Analysis of ITA No. 1606/DEL/2022: New Horizon Commercial Co. vs. ACIT, Central Circle-5, Jhandewalan Extension, New Delhi
Delving into the intricate legal battle between New Horizon Commercial Co., New Delhi (‘the appellant’) and the Assistant Commissioner of Income Tax, Central Circle-5, Jhandewalan Extension, New Delhi (‘the respondent’), this analysis brings to light the significant aspects of the Income Tax Appellate Tribunal’s decision regarding case number ITA 1606/DEL/2022 for the assessment year (AY) 2016-17.
Filed against the backdrop of an unfavorable order dated 31.05.2022 by the Commissioner of Income Tax (Appeals) – 24, New Delhi, concerning the AY 2016-17, the appellant New Horizon Commercial Co. sought redressal for grievances primarily centered around the assessment of bank fixed deposit interest amounting to Rs.71,998. The legal contention revolved around whether the interest income should be assessable in the hands of the dissolved partnership firm.
The appeal unfolded over several grounds, raising critical questions on the jurisdiction of the assessing officer (AO) concerning the examination of the bank FDR interest, the correct assessee for the interest income post-dissolution of the partnership firm, and alleged violations of natural justice principles due to the absence of a Show Cause Notice (SCN).
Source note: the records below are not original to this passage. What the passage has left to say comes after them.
Task: estimate the PET-OMAD-S (machine-learned potential) result for Hf3NbO8 (Pmm2) (-1.5% uniaxial strain along [001]).
Answer: strain energy E_s 2.377 meV per atom and longitudinal stress in uniaxial tension (+) or compression (−) -4.927 GPa

Task: estimate the GW (G0W0@PBE) result for aluminium nitride (Fm-3m) (at 3 GPa).
Answer: theoretical band gap E_g 6.22 eV
Measurements on AlN (hexagonal, P63mc) at ambient pressure find a band gap of 6.28 eV (0 K).

Q: What does r²SCAN give for NiCo3RuSi10 (Cm) (+1% uniaxial strain along [010])?
A: The lattice parameter a is 12.60 Å, the b-axis lattice constant is 3.805 Å, the unit-cell parameter c is 9.341 Å, the density ρ is 5.226 g/cc, the average nearest-neighbor distance is 2.306 Å and the shortest center-to-vertex distance in the Ru coordination polyhedron is 2.409 Å.

Task: estimate the rev-vdW-DF2 result for boron nitride (P-6m2).
Answer: G_H 96.27 GPa, Young's modulus E in the Hill approximation 234.9 GPa, elastic modulus C11 889.2 GPa, elastic modulus C12 201.3 GPa and elastic modulus C13 -0.52 GPa
Experiment gives BN (hexagonal, P63/mmc) a Young's modulus of 84 GPa (ceramic). Experiment gives BN (zincblende, F-43m) a shear modulus of 399 GPa (single crystal, Brillouin scattering).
Crystal & Symmetry & System & Functional & Remark & Surface energy per unit area [J m⁻²] & expt. \\
\hline
CuV$_3$ (0 1 0) & No. 65 & 9.7 Å thin film & r²SCAN+D3(BJ) & - & 3.05 & - \\
Sr4CaO5 & I4/m & (110) surface, 5.6 Å film & rigid-ion Morse (force field) & - & 0.93 & - \\
MnRhSb & F-43m & (110) surface, 10.6 Å film & SevenNet-0 (machine-learned potential) & - & 1.26 & - \\
In$_3$Ir$_2$Mg$_3$Rh (10-10) & No. 189 & 19.9 Å thin film & SevenNet-0 (machine-learned potential) & - & 1.06 & - \\
Ni$_4$Sn$_2$YZn (11-20) & No. 166 & 10.5 Å thin film & HSE06 & doubtful: it includes the strain energy of another functional's geometry & 1.33 & - \\
C$_5$Ta$_3$Zr$_2$ (0 0 1) & No. 139 & 11.3 Å thin film & PBEsol & - & 1.77 & - \\
Fe$_2$MnNi$_3$ (1 1 0) & No. 38 & 7.4 Å thin film & PBEsol & - & 2.71 & - \\
HfZn8 & I4/mmm & (100) surface, 8.3 Å film & r²SCAN+SOC & - & 1.05 & - \\
Ni$_2$P$_2$Tm (1 0 0) & No. 139 & 3.8 Å thin film & vdW-DF-cx+U+SOC & doubtful: it includes the strain energy of another functional's geometry & 1.62 & - \\
Al$_3$Pd$_2$Sc$_3$Si (10-10) & No. 189 & 12.2 Å thin film & PET-MAD-S 1.6 (machine-learned potential) & - & 1.65 & - \\
PdRh$_5$ (1 1 0) & No. 123 & 7.6 Å thin film & PET-MAD-S 1.6 (machine-learned potential) & - & 2.46 & - \\
Ag$_2$BInS$_4$ (1 0 0) & No. 82 & 13.9 Å thin film & HSE06 & - & 0.60 & - \\
Ag$_3$In (1 0 0) & No. 59 & 9.4 Å thin film & r²SCAN+rVV10 & doubtful: it includes the strain energy of another functional's geometry & 1.03 & - \\
ScNbSi & I4/mmm & (100) surface, 7.7 Å film & PBEsol & - & 2.09 & - \\
fcc Ag (3 1 1) & - & 7.3 Å thin film & r2SCAN & - & 1.05 & Ag (Fm-3m): mean surface energy = 1.14 J/m² \\
Rh2Pd & I4/mmm & (100) surface, 4.0 Å film & r²SCAN+SOC & - & 2.25 & - \\
BaHfS$_3$ (10-10) & No. 167 & 6.1 Å thin film & PBEsol & - & 0.72 & - \\
BaSiTe3 & P-1 & (010) surface, 7.7 Å film & HSE12 & doubtful: it includes the strain energy of another functional's geometry & 0.20 & - \\
Hg$_3$STe$_2$ (1 0 0) & No. 44 & 6.7 Å thin film & PBEsol & - & 0.20 & - \\
Cu$_7$GaSi$_2$ (1 0 0) & No. 139 & 4.0 Å thin film & r²SCAN+SOC & doubtful: it includes the strain energy of another functional's geometry & 1.06 & - \\
BaPt$_2$Zn$_2$ (1 0 0) & No. 139 & 10.8 Å thin film & HSE12s & doubtful: it includes the strain energy of another functional's geometry & 0.88 & - \\
Ni$_8$V (1 0 0) & No. 139 & 11.1 Å thin film & MACE-MPA-0 (machine-learned potential) & - & 2.75 & - \\
O$_6$SbSr$_2$Y (11-20) & No. 148 & 8.8 Å thin film & vdW-DF2 & doubtful: it includes the strain energy of another functional's geometry & 1.21 & - \\
AuCaZn$_3$ (1 1 0) & No. 63 & 15.3 Å thin film & PBEsol & - & 0.86 & - \\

Calculated properties

## Sc7Pd2Se2 in Imm2
r²SCAN results
absorption of a small sphere in water (400 to 700 nm): 22 μm²/μm³
absorption of a small sphere in water (700 to 1350 nm): 6.5 μm²/μm³

## In3AsSe6 in P-1
r2SCAN+rVV10 results
hole mass (at 34° from [10−1]): 0.38 m_e
hole mass (at 22° from [101]): 0.68 m_e
hole mass (at 3° from the normal to the ac plane): 7.5 m_e

## orthorhombic LaAgZn₃ in Cmcm, orthorhombic
r²SCAN results
electrons per atom (filled shells, Zn 3d): 10
band centre from the Fermi level (filled shells, Zn 3d): -7.29 eV

## monoclinic C₁₄H₁₀Cl₃NO₄ in C2, monoclinic
r2SCAN+rVV10 shifted to the HSE06 gap results
onset of direct absorption at 1 per μm: 4.18 eV
computed onset above band gap: 0.02 eV
onset of direct absorption at 10 per μm: 4.25 eV
direct absorption at 589 nm: 0.00 per μm
efficiency of an ideal solar cell 0.5 μm thick by direct absorption: 0.0 %

## rhombohedral SnNb₂O₆ in R3m, rhombohedral
r²SCAN results
density: 5.32 g/cm³

## monoclinic KGdW₂O₈ in C2/c, monoclinic
r²SCAN results
electrons per atom (filled shells, K 3p): 6.0
band centre from the valence band top (filled shells, K 3p): -11.01 eV
electrons per atom (filled shells, Gd 5d): 1.1
band centre from the valence band top (filled shells, Gd 5d): -2.94 eV
electrons per atom (filled shells, Gd 4f): 7.1
band centre from the valence band top (filled shells, Gd 4f): -2.14 eV

## hexagonal MoMnGaC in P6₃mc, hexagonal
r²SCAN results
mean Bader charge (Mo): 0.82 e
mean Bader charge (Mn): 0.83 e
mean Bader charge (Ga): -0.24 e
mean Bader charge (C): -1.42 e

## tetragonal Ba₂PdPt₄Ge₃ in P-4m2, tetragonal
r²SCAN results
electrons per atom (filled shells, Ba 5p): 6.0
band centre from the Fermi level (filled shells, Ba 5p): -13.09 eV
electrons per atom (filled shells, Pd 4d): 9.4
band centre from the Fermi level (filled shells, Pd 4d): -2.44 eV
electrons per atom (filled shells, Pt 5d): 9.1
band centre from the Fermi level (filled shells, Pt 5d): -3.34 eV

## hexagonal Gd₃MnGaS₇ in P6₃, hexagonal
r²SCAN results
electrons per atom (filled shells, Gd 5d): 1.8
electrons per atom (filled shells, Gd 4f): 7.1
band centre from the valence band top (filled shells, Gd 4f): -5.02 eV
electrons per atom (filled shells, Mn 3d): 5.3
band centre from the valence band top (filled shells, Mn 3d): -2.67 eV
electrons per atom (filled shells, Ga 4s): 0.9

## monoclinic Zr₃Zn₂Al₄ in C2/m, monoclinic
r²SCAN results
electrons per atom (filled shells, Zr 4d): 3.4
band centre from the Fermi level (filled shells, Zr 4d): -2.09 eV
electrons per atom (filled shells, Zn 3d): 9.9
band centre from the Fermi level (filled shells, Zn 3d): -7.72 eV
electrons per atom (filled shells, Al 3p): 2.5
band centre from the Fermi level (filled shells, Al 3p): -3.15 eV

## trigonal AcVAsO₆ in P312, trigonal
r2SCAN+U results
field gradient Vzz (As): -0.07 ×10²¹ V/m²
field gradient's asymmetry (As): 0.73
quadrupole coupling size (As): 0.523 MHz
highest NQR line (As): 0.284 MHz
field gradient Vzz (O): 7.62 ×10²¹ V/m²
field gradient's asymmetry (O): 0.36

## FePt9Al2 in P4/mmm
r²SCAN results
resistivity times mean free path along worst axis: 14.4 ×10⁻¹⁶ Ω m²

## monoclinic MgAl₂Te₂Se₂ in C2, monoclinic
r2SCAN+rVV10 results
field gradient Vzz (Se): -16.0 ×10²¹ V/m²
field gradient's asymmetry (Se): 0.65

## Nb3VSe6 in P6322
r²SCAN results
plasma frequency: 0.66 eV
rms Fermi velocity: 2.42 ×10⁵ m/s
resistivity times mean free path: 328 ×10⁻¹⁶ Ω m²
lowest plasma frequency: 0.60 eV
highest plasma frequency: 0.76 eV
resistivity times mean free path along best axis: 220 ×10⁻¹⁶ Ω m²

## rhombohedral HgIrF₆ in R-3, rhombohedral
HSE06 results
sizes of the largest moments within atomic spheres (Ir): 0.55 μB

## trigonal Pd₃Au₂Bi in P-3m1, trigonal
r²SCAN results
elastic constant (C11): 193 GPa
elastic constant (C12): 123 GPa
elastic constant (C13): 104 GPa
elastic constant (C33): 222 GPa
elastic constant (C44): 14.7 GPa
elastic constant (C14): 22.8 GPa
Simulation summary

At the rVV10 level, a 2D slab of ZrSn₃Se₈ (P2/m) (2 layers) shows an ionization potential of 5.99 eV. According to HISS, the (100) Ga₅As₄Sb surface (I4̄m2) (8.1 Å film) has an ionization potential of 5.32 eV. According to r2SCAN+rVV10, the (100) CsCdAs surface (P4/nmm) (6.9 Å film) has an ionization potential of 3.14 eV. According to HSE06, the (010) Ti₂Te₃ surface (C2/m) (3.7 Å film) has an ionization potential of 5.50 eV. At the r2SCAN+rVV10 level, a 2D slab of In₂ZrSe₃ (P2₁/m) (2 layers) shows an ionization potential of 4.21 eV. According to rMGGAC, the (100) AgIBr₂ surface (C2/m) (14.7 Å film) has an ionization potential of 6.12 eV. According to HSE06, the (10-10) surface of MgCd2Zn3S6 (P31m) (5.9 Å film) has an ionization potential of 6.83 eV. According to HSE06, the (110) SrCaAuN surface (Cmcm) (10.8 Å film) has an ionization potential of 2.63 eV.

At the DFT-PBEsol level, the zirconium iridium antimonide Zr6IrSb2 (P-62m) (biaxially strained by -2.4% in the (0001) plane) shows an electronic density of states near the Fermi level (within about 0.2 eV) of 0.955 states/eV per atom, a strain energy per atom of 17.88 meV atom⁻¹ and an average in-plane stress (tensile positive) of -5.439 GPa.
According to r²SCAN+D3(BJ)-ATM, Hf3Ru4Zn intermetallic (R-3m) (biaxially strained by +1% in the (0001) plane) has an electronic density of states near the Fermi level (within about 0.2 eV) of 0.450 states/eV per atom, a strain energy per atom of 3.417 meV atom⁻¹ and an average in-plane stress (tensile positive) of 3.488 GPa.
According to DFT-r2SCAN, Mg4Ta2Pd3Ir3 intermetallic (P4/mmm) has a theoretical VBM–CBM gap of 0.0 eV.
At the DFT-HSE06 level, FeCu7 intermetallic (Fm-3m) (remark: not the ground state) shows a theoretical VBM–CBM gap of 0.0 eV.
According to DFT-r2SCAN, the tin lead silicide Sn2Pb11Si (R3m) has a D_calc of 7.691 g/cc, a mean nearest-neighbour (NN) spacing of 2.909 Å, a unit-cell parameter a of 4.787 Å, a c lattice constant of 83.06 Å and a mean Pb-site bond distance (CN = 4) of 2.964 Å.
At the DFT-HSE06 level, CoIn6 intermetallic (P4/mmm) (uniaxial strain ε = +2% along [100]) shows a mean atomic volume of 23 A^3/atom.
At the MS-PBEl level, the yttrium scandium gold silicide YScAu2Si2 (P3m1) (in the YScAu2Ge2 lattice) shows a theoretical VBM–CBM gap of 0.0 eV.
At the DFT-r2SCAN level, CuC2N3 (Cmcm) shows a 50th-percentile optical transition energy of 5.556 eV.
At the EAM (force field) level, Fe4CoAl2 intermetallic (R-3m) shows a K0 of 137 GPa.
According to MACE-MPA-0 (machine-learned potential), Cu2ZnGeS4 (Ama2) has a formation energy per atom of -0.4 eV per atom.
According to DFT-HSE06, the hafnium zirconium nitride HfZr2N3 (P21/m) has a formation energy per atom of -1.8 eV per atom.
According to DFT-PBEsol, Cu2HgTiS4 (I-42m) (+2.25% uniaxial strain along [100]) (remark: doubtful: the gap is so narrow that the bands may be inverted) has a reciprocal of the direction-averaged inverse hole effective mass of 0.565 m₀.
According to rVV10, the hafnium nickel bismuth antimonide Hf4Ni4BiSb3 (Fmm2) has a theoretical VBM–CBM gap of 0.0 eV.
According to DFT-r2SCAN, Mn8Co10NiPd (I4/mmm) (-2.4% biaxial strain in the (001) plane) has an electronic density of states near the Fermi level (within about 0.4 eV) of 0.839 states/eV per atom, a degree of spin polarisation around EF of 31.43 % and a largest single-site spin moment (m_max) of 2.982 Bohr magnetons.
At the LAK level, HfTi4N5 (Immm) (+1% uniaxial strain along [010], other dimensions held) shows a theoretical VBM–CBM gap of 0.0 eV.
At the r²SCAN+rVV10 level, C4H9PO4S (Pc) shows a reciprocal of the direction-averaged inverse hole effective mass of 1.734 m₀.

Calculated properties

bare Ru(0001) surface relative to amorphous SiO2 with 4.1 OH nm⁻², initial uptake of triisobutylaluminium with no inhibitor, at 10 Pa precursor by transition-state theory on r2SCAN+rVV10 (no better than guessing on published processes) (remark: this method missed its lab check on sticking probabilities; first steps on ideal surfaces, not a film's selectivity; one patch of a glass that a learned potential made; the slab has a lower form; this approach missed its lab check on selectivity; uptake on Ru(0001) may be too high) → log10 of the uptake rate on Ru(0001) over that on SiO2 (150 °C) 0.0, log10 of the uptake rate on Ru(0001) over that on SiO2 (250 °C) 0.0, log10 of the uptake rate on Ru(0001) over that on SiO2 (350 °C) 0.0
Computed values

Crystal	Symmetry	Method	Remark	Formation energy [eV/atom]
Li2BiIO6	Fm-3m	r²SCAN	doubtful: two programs disagree under PBEsol	-1.02
PtAu2Cu9	No. 164	r²SCAN	-	-0.09
Cs2PbClI5	No. 107	r²SCAN	-	-1.22
Cd3HgS2Te2	P3m1	LDA	-	-0.40
Mo3Rh2Pt	No. 156	mBEEF	-	-0.02
CsTlTiCl5Br	No. 44	SevenNet-0 (machine-learned potential)	-	-1.65
PtNiGa	No. 194	r²SCAN	-	-0.47
Y2CuAl	No. 225	PET-OMAD-S (machine-learned potential)	-	-0.29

During the proceedings, the Tribunal meticulously sifted through the arguments presented by both parties. The crux of the appellant’s argument centered on the dissolution of the partnership firm on 06.05.2015, questioning the legality of assessing the interest income in the firm’s hands post-dissolution. Conversely, the Department’s stance was buttressed by the finding that the interest income continued to be received in the name of the firm, with no concrete evidence to demonstrate the dissolution’s notification to the relevant authorities or the discontinuation of the firm’s fixed deposit accounts.
Furthermore, a significant point of contention was the appellant’s failure to file the original return for AY 2016-17, triggering the application of sections 132 and 153A of the Income Tax Act, 1961. This led to a broader examination of the appellant’s entire income for the AY 2016-17 as undisclosed income owing to the non-filing of the return.
The Tribunal’s analysis extended to judicial precedents and statutory provisions, eventually concluding that the firm’s dissolution did not exempt it from tax liabilities accruing due to interest income. Moreover, the appellant’s plea concerning the jurisdiction over the assessment year as an unabated year was also dismissed, aligning with the principles laid out in the landmark judgment of CIT vs. Kabul Chawla.
Ultimately, the Tribunal dismissed the appeal, upholding the additions made by the AO. It highlighted the absence of any contravention of natural justice principles, dismissing the appellant’s grounds challenging the assessment and procedural violations.
The verdict reinforces the doctrine that the dissolution of a firm does not per se nullify its tax obligations for operations carried out and income generated till the date of dissolution. This case serves as a pivotal reference point for similar disputes involving the interpretation of income tax liabilities of dissolved entities.